On surface polariton resonance and its curvature concentration effects from 3D elastic nanorods
Youjun Deng, Hongyu Liu, Wanjing Tang, Guang-Hui Zheng
TL;DR
This work develops a rigorous elastic counterpart to surface polariton resonance by analyzing 3D elastic nanorods via the matrix-valued Neumann-Poincaré operator and elastic layer potentials. By constructing detailed asymptotic expansions for static and frequency-dependent layer potentials and the associated NP operator in slender, anisotropic geometries, the authors derive explicit resonance conditions that couple elastic constants, frequency, and geometry. They establish precise energy blow-up rates and reveal a sharp curvature concentration effect that localizes field enhancement at the nanorod ends P and Q in a key regime, while identifying regimes with lateral surface concentration. The results provide a foundational theoretical framework for engineering elastic SPRs through shape and material design, with potential applications in sensing, wave focusing, and metamaterial devices.
Abstract
This paper investigates surface polariton resonance (SPR) in three-dimensional elastic metamaterials with nanorod geometry. The primary motivation is to surpass the physical limitations imposed by the quasi-static approximation for SPRs through anisotropic geometric design. The analysis boils down to analyzing the spectral properties of the matrix-valued elastic Neumann-Poincaré (NP) operator defined on the nanorod boundary.
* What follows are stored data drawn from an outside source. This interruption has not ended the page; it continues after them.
Simulation summary

1. amorphous Al2O3 on amorphous InGaZnO4, Ga atom (bonded to 3 O at 1.83 to 1.98 Å and 1 N at 1.89 Å; bonded to the added N; 3.9 Å into the amorphous InGaZnO4 from the interface) at an O vacancy with added N (charge -1; 2.5 Å into the amorphous InGaZnO4 from the interface) in a stack: HSE06 ΔSCF (remark: atoms' shifts narrowly missed their lab check; one small model of the interface; includes a wider rearrangement of the stack) EB − ⟨EB⟩ for Ga 2p (average taken inside the amorphous InGaZnO₄ without the defect) -0.54 eV
2. amorphous In-Ga mixed oxide with a molar In-to-Ga ratio of 3:1, Ga atom (neighbours O at 1.80, 1.83, 1.86 and 2.10 Å; nearest metal In at 2.92 Å; 3.09 Å from the defect) at an O vacancy (charge +2; the missing O was bonded to 2 In and 1 Ga; nearest metals In at 2.5 Å, In at 2.6 Å, Ga at 2.9 Å, Ga at 3.1 Å and In at 3.5 Å): HSE06 ΔSCF on r2SCAN geometries (remark: not checked against measurements; a learned potential made the glass; without the cell's charged background, about 0.2 eV higher per unit of positive charge) ΔEB(Ga 2p) with respect to the pristine-film Ga average 0.30 eV
3. amorphous In-Ga oxide (In:Ga = 2:1), Ga atom (neighbours O at 1.81, 1.85, 1.85 and 1.99 Å; nearest metal In at 3.05 Å; 2.32 Å from the defect) at an O vacancy (charge +2; the missing O was bonded to 1 In and 2 Ga; nearest metals Ga at 2.3 Å, Ga at 2.4 Å, In at 2.4 Å, Ga at 3.1 Å and Ga at 3.1 Å): r2SCAN ΔSCF (remark: not checked against measurements; a learned potential made the glass; the structure isn't a minimum in HSE06; includes a lasting rearrangement of the glass; without the cell's charged background, about 0.2 eV higher per unit of positive charge) ΔEB(Ga 2p) with respect to the pristine-film Ga average 0.63 eV
4. polar-oriented Al₀.₂₅Ga₀.₇₅N with SiO₂ overlayers, Ga atom (bonded to 4 N at 1.95 to 1.96 Å; 5.8 Å into the Al0.25Ga0.75N from the interface at the metal face (0001) of Al0.25Ga0.75N) in a stack: r2SCAN ΔSCF on HSE06 geometries (remark: atoms' shifts narrowly missed their lab check; one small model of the interface) Ga 2p binding energy shift relative to the average inside the Al₀.₂₅Ga₀.₇₅N layer -0.01 eV
5. amorphous 5:1:6 indium-gallium-zinc oxide, Ga atom (neighbours O at 1.82, 1.82, 1.84 and 1.88 Å; nearest metal Zn at 3.15 Å), no defects, quench #4: LAK ΔSCF on r2SCAN geometries (remark: not checked against measurements; a learned potential made the glass) ΔEB(Ga 2p) with respect to the pristine-film Ga average 0.04 eV
6. alpha-GaN, arsenic at the nitrogen position next to a gallium self-interstitial, charge +3, atom: Ga with 3 N at 1.96 to 1.98 Å, 6 Ga at 2.45 to 2.62 Å and 1 As at 2.46 Å, part of the defect: HSE06 ΔSCF on r2SCAN geometries (remark: such values missed their lab check, which had only other elements) ΔBE(Ga 2p) vs. defect-free bulk 2.69 eV
7. amorphous Ga₂O₃, Ga atom (neighbours O at 1.84, 1.89 and 1.90 Å; H at 1.56 Å; nearest metal Ga at 3.03 Å; 1.56 Å from the defect) at an O vacancy holding one H (charge +1; as H on metal; the missing O was bonded to 3 Ga; nearest metals Ga at 1.9 Å, Ga at 2.2 Å, Ga at 2.3 Å, Ga at 3.3 Å and Ga at 3.7 Å): r2SCAN ΔSCF (remark: not checked against measurements; a learned potential made the glass; without the cell's charged background, about 0.2 eV higher per unit of positive charge) ΔEB(Ga 2p) with respect to the pristine-film Ga average 0.28 eV
8. amorphous Ga-Zn mixed oxide with a molar Ga-to-Zn ratio of 5:1, Ga atom (with a share of the trapped electrons; neighbours O at 1.84, 1.95 and 1.95 Å; nearest metal Ga at 2.41 Å; 2.42 Å from the defect) at interstitial H (charge -1; as a hydroxyl; nearest metals Ga at 2.3 Å, Ga at 2.4 Å, Ga at 2.4 Å, Ga at 2.9 Å and Ga at 3.0 Å): HSE06 ΔSCF on r2SCAN geometries (remark: not checked against measurements; a learned potential made the glass; metals trap two of the electrons, and in HSE06 such forms are almost never as stable as charge +1; without the cell's charged background, about 0.2 eV higher per unit of positive charge) ΔEB(Ga 2p) with respect to the pristine-film Ga average -0.91 eV
9. amorphous 1:2:1 indium-gallium-zinc oxide, Ga atom (neighbours O at 1.83, 1.87 and 1.91 Å; H at 1.53 Å; nearest metal Ga at 3.13 Å; 1.53 Å from the defect) at an O vacancy holding one H (charge -1; as H on metal; the missing O was bonded to 1 In, 2 Ga and 1 Zn; nearest metals Ga at 1.6 Å, In at 1.8 Å, Ga at 2.1 Å, Zn at 2.6 Å and Zn at 3.6 Å): HSE06 ΔSCF on r2SCAN geometries (remark: not checked against measurements; a learned potential made the glass; metals trap two of the electrons, and in HSE06 such forms are almost never as stable as charge +1; without the cell's charged background, about 0.2 eV higher per unit of positive charge) ΔEB(Ga 2p) with respect to the pristine-film Ga average -0.68 eV
10. amorphous 1:4:1 indium-gallium-zinc oxide, Ga atom (with a share of the trapped electrons; neighbours O at 1.87, 1.89 and 1.93 Å; nearest metal In at 2.60 Å; 3.46 Å from the defect) at interstitial H (charge -1; as a hydroxyl; nearest metals Ga at 2.4 Å, Ga at 2.4 Å, Ga at 2.5 Å, In at 2.7 Å and In at 2.9 Å): HSE06 ΔSCF on r2SCAN geometries (remark: not checked against measurements; a learned potential made the glass; metals trap two of the electrons, and in HSE06 such forms are almost never as stable as charge +1; includes a lasting rearrangement of the glass; without the cell's charged background, about 0.2 eV higher per unit of positive charge) ΔEB(Ga 2p) with respect to the pristine-film Ga average -0.43 eV
11. amorphous InGaZnO4 of low density (5.53 g/cm³), Ga atom (with a share of the trapped electrons; neighbours O at 1.86, 1.87 and 1.88 Å; nearest metal Ga at 2.40 Å; 2.53 Å from the defect) at an O vacancy holding one H (charge -1; as H on metal; the missing O was bonded to 1 In and 2 Ga; nearest metals Ga at 1.6 Å, In at 2.1 Å, Ga at 2.5 Å, Zn at 3.4 Å and In at 3.5 Å): LAK ΔSCF on r2SCAN geometries (remark: not checked against measurements; a learned potential made the glass; metals trap two of the electrons, and in HSE06 such forms are almost never as stable as charge +1; includes a lasting rearrangement of the glass; without the cell's charged background, about 0.2 eV higher per unit of positive charge) ΔEB(Ga 2p) with respect to the pristine-film Ga average -0.69 eV
12. amorphous In-Ga-Zn oxide (In:Ga:Zn = 1:3:6), Ga atom (with a share of the trapped electrons; neighbours O at 1.86, 1.89 and 1.91 Å; nearest metal Ga at 2.50 Å; 1.34 Å from the defect) at an O vacancy (charge 0; the missing O was bonded to 2 Ga and 1 Zn; nearest metals Ga at 1.3 Å, Ga at 1.7 Å, Zn at 2.3 Å, Ga at 3.1 Å and Zn at 3.1 Å): HSE06 ΔSCF on r2SCAN geometries (remark: not checked against measurements; a learned potential made the glass) ΔEB(Ga 2p) with respect to the pristine-film Ga average -0.37 eV
13. amorphous Ga-Zn mixed oxide with a molar Ga-to-Zn ratio of 2:1, Ga atom (neighbours O at 1.85, 1.93, 2.02 and 2.03 Å; H at 1.61 Å; nearest metal Ga at 2.72 Å; 1.61 Å from the defect) at an O vacancy holding one H (charge +1; as H on metal; the missing O was bonded to 3 Ga; nearest metals Ga at 1.9 Å, Ga at 2.4 Å, Ga at 2.6 Å, Ga at 3.0 Å and Zn at 3.3 Å): r2SCAN ΔSCF (remark: not checked against measurements; a learned potential made the glass; includes a lasting rearrangement of the glass; without the cell's charged background, about 0.2 eV higher per unit of positive charge) ΔEB(Ga 2p) with respect to the pristine-film Ga average -0.98 eV
14. cation-terminated In₀.₅Ga₀.₅As(001)/Al₂O₃ heterostructure, Ga atom (bonded to 2 O at 1.90 to 1.93 Å and 2 As at 2.42 to 2.47 Å; 1.0 Å into the In0.5Ga0.5As from the interface) in a stack: PBEsol ΔSCF on HSE06 geometries (remark: atoms' shifts narrowly missed their lab check; one small model of the interface; the alloy is an ordered stand-in) Ga 2p binding energy shift relative to the average inside the In₀.₅Ga₀.₅As layer 0.11 eV, initial-state Ga 2p CLS (vs. In₀.₅Ga₀.₅As interior average) -0.42 eV, electronic relaxation contribution to the Ga 2p BE shift from the average over interior gallium atoms of the In₀.₅Ga₀.₅As 0.53 eV
15. alpha-Al₂O₃, fluorine at the oxygen position next to gallium at the aluminum position, charge -1, atom: Ga with 5 O at 2.02 to 2.49 Å and 1 F at 2.31 Å, part of the defect: PBEsol ΔSCF on r2SCAN geometries (remark: such values missed their lab check, which had only other elements) Ga 2p BE shift referenced to the gallium-on-aluminum defect with charge 0 -2.30 eV
16. amorphous 2:3:1 indium-gallium-zinc oxide, Ga atom (with a share of the trapped electrons; neighbours O at 1.88, 1.89, 1.96 and 2.02 Å; nearest metal In at 2.63 Å; 1.99 Å from the defect) at an O vacancy (charge 0; the missing O was bonded to 1 In and 2 Ga; nearest metals In at 1.4 Å, Ga at 2.0 Å, Ga at 2.5 Å, Zn at 3.5 Å and Ga at 3.5 Å): r2SCAN ΔSCF (remark: not checked against measurements; a learned potential made the glass) ΔEB(Ga 2p) with respect to the pristine-film Ga average -0.69 eV
17. HfO₂ on InGaZnO₄ (both amorphous), Ga atom (bonded to 3 O at 1.87 to 1.94 Å and 1 In at 2.70 Å; 1.7 Å from the defect's centre; 6.8 Å into the amorphous InGaZnO4 from the interface) at an O vacancy (charge 0; 5.2 Å into the amorphous InGaZnO4 from the interface) in a stack: r2SCAN ΔSCF on HSE06 geometries (remark: atoms' shifts narrowly missed their lab check; one small model of the interface) EB − ⟨EB⟩ for Ga 2p (average taken inside the amorphous InGaZnO₄ without the defect) -0.35 eV
18. a-SiO₂/β-Ga₂O₃(010), Ga atom (bonded to 5 O at 1.77 to 2.02 Å; 0.5 Å into the amorphous SiO2 from the interface) in a stack: r2SCAN ΔSCF on HSE06 geometries (remark: atoms' shifts narrowly missed their lab check; one small model of the interface; includes this model's interface dipole) Ga 2p core-level shift relative to the mean binding energy inside the β-Ga₂O₃ 0.93 eV
19. amorphous 3:1:1 indium-gallium-zinc oxide, Ga atom (neighbours O at 1.86, 1.90, 1.97 and 2.03 Å; H at 1.67 Å; nearest metal Zn at 2.94 Å; 1.67 Å from the defect) at an O vacancy holding two H (charge +2; as one H on metal and a hydroxyl; the missing O was bonded to 3 In and 1 Ga; nearest metals Ga at 1.7 Å, In at 2.3 Å, In at 2.6 Å, In at 2.9 Å and In at 3.3 Å): HSE06 ΔSCF on r2SCAN geometries (remark: not checked against measurements; a learned potential made the glass; without the cell's charged background, about 0.2 eV higher per unit of positive charge) ΔEB(Ga 2p) with respect to the pristine-film Ga average 0.16 eV
20. polar-oriented GaN with SiO₂ overlayers, Ga atom (bonded to 1 H at 1.54 Å and 3 O at 1.87 to 1.92 Å; bonded to the added H; 2.2 Å into the amorphous SiO2 from the interface at the N face (000-1) of GaN) at interstitial H (charge -1; 3.7 Å into the amorphous SiO2 from the interface at the N face (000-1) of GaN) in a stack: HSE06 ΔSCF (remark: atoms' shifts narrowly missed their lab check; one small model of the interface; not converged with the cell's size) Ga 2p core-level shift relative to the same atom in the defect-free structure -1.19 eV
21. amorphous In-Ga mixed oxide with a molar In-to-Ga ratio of 1:2, Ga atom (with a share of the trapped electrons; neighbours O at 1.84, 1.84 and 1.94 Å; nearest metal In at 2.70 Å; 3.44 Å from the defect) at interstitial H (charge -1; as a hydroxyl; nearest metals In at 2.6 Å, In at 2.8 Å, Ga at 2.9 Å, Ga at 3.0 Å and Ga at 3.4 Å): r2SCAN ΔSCF (remark: not checked against measurements; a learned potential made the glass; metals trap two of the electrons, and in HSE06 such forms are almost never as stable as charge +1; without the cell's charged background, about 0.2 eV higher per unit of positive charge) ΔEB(Ga 2p) with respect to the pristine-film Ga average -0.41 eV
22. amorphous 1:3:2 indium-gallium-zinc oxide, Ga atom (neighbours O at 1.87, 1.91 and 1.92 Å; H at 1.62 Å; nearest metal Zn at 2.88 Å; 1.62 Å from the defect) at an O vacancy holding one H (charge +1; as H on metal; the missing O was bonded to 1 Ga and 3 Zn; nearest metals Ga at 1.7 Å, Zn at 2.1 Å, Zn at 2.1 Å, Zn at 2.3 Å and Ga at 3.0 Å): HSE06 ΔSCF on r2SCAN geometries (remark: not checked against measurements; a learned potential made the glass; without the cell's charged background, about 0.2 eV higher per unit of positive charge) ΔEB(Ga 2p) with respect to the pristine-film Ga average 0.50 eV
23. amorphous 3:1:2 indium-gallium-zinc oxide, Ga atom (neighbours O at 1.87, 1.89, 1.91, 1.97 and 2.07 Å; nearest metal Ga at 2.95 Å), no defects, quench #4: LAK ΔSCF on r2SCAN geometries (remark: not checked against measurements; a learned potential made the glass) ΔEB(Ga 2p) with respect to the pristine-film Ga average -0.30 eV
24. 3C-GaP, nitrogen at the phosphorus position, charge 0, atom: Ga with 1 N at 2.05 Å and 3 P at 2.40 Å, 2.1 Å from the defect: HSE06 ΔSCF on r2SCAN geometries (remark: such values missed their lab check, which had only other elements) ΔBE(Ga 2p) vs. defect-free bulk 0.27 eV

We develop novel analytical techniques and conduct a rigorous asymptotic analysis of elastic layer potential operators, specifically adapted for highly anisotropic structures. Within this framework, we derive precise asymptotic formulas for the scattered field in the quasi-static regime. A thorough examination of these expressions yields explicit resonance conditions that intricately link three fundamental parameters: elastic material parameters, wave frequency, and nanorod geometry. Furthermore, we characterize the intrinsic relationship between these parameters and the associated energy blow-up rate of the resonant field. This analysis explicitly establishes a sharp curvature concentration effect at the nanorod extremities, where field enhancement is locally maximized. Our work provides a rigorous theoretical foundation for harnessing elastic SPRs through anisotropic geometric engineering, with implications for sensing, wave focusing, and metamaterial applications.